The centre provides saplings at low prices to encourage people to plant and grow trees. However, due to heavy water logging after rain, the mother plants at the nursery are dying.
Savar municipality's subpar drainage system has cause the waterlogging problem, according to Horticulture Centre staff.
Sheikh Iffat Ara Islam, a horticulturist at the centre said the institution was established in 1972 and since then it has been providing grafted and other saplings to people at a low price. "We have given Tk 10 lakhs and 10 thousand as revenue to the government by sailing grafting and other saplings last year," she said.
But since last year, water logging has hampered production and many mother plants including dragonfruit, rambutan, pink jackfruit and orange (locally called malta) have died due to water logging, said Iffat Ara Islam. She says the unplanned drainage system of the municipality is to blame for this.

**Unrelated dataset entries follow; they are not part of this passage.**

Simulation summary

Task: estimate the GGA-PBEsol result for CoMoN2 (P63/mmc).
Answer: bulk modulus 355 GPa

Q: What does r²SCAN give for orthorhombic magnesium silicon nitride?
A: The bulk modulus is 186 GPa.
As measured, it has a bulk modulus of 184 GPa (powder).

The centre currently has no mother plans left for rambutan and pink jackfruit, while the dragonfruit and orange plants are severely damaged. Centre personnel estimate that over 100 plants have suffered in this time.
"We have requested the mayor to solve the drainage issue in a letter last month, but there has been little progress," she said, "This is dangerous for the plants."
The centre's revenue will decrease if this continues.
On a visit to the centre last week, this correspondent found at least 6.72 acres submerged in knee-deep water. Many mother plants were severely damaged or on the verge of dying.
Enamul Haque, a returning customer of the centre, said, "We buy both grafting and other saplings at Tk 15-100 from here. It's prices are very good and people can easily take up gardening using these saplings."
However Enamul hasn't been able to collect a few saplings of choice as the mother plants are too damaged.
Shariful Imam, executive engineer of Savar Municipality said about a week ago, "After receiving the latter we visited the horticulture centre and already setup a pipe to remove the water logging problem."
However, the pipe could do little for the centre. The engineer explained that there is another drain, but it has not been effective as it is at a higher ground level and water from the centre doesn't flow in that direction.
"Setting up the correct drainage system can be the permanent solution for the horticulture centre," he said, "I will visit again and try to make better arrangements."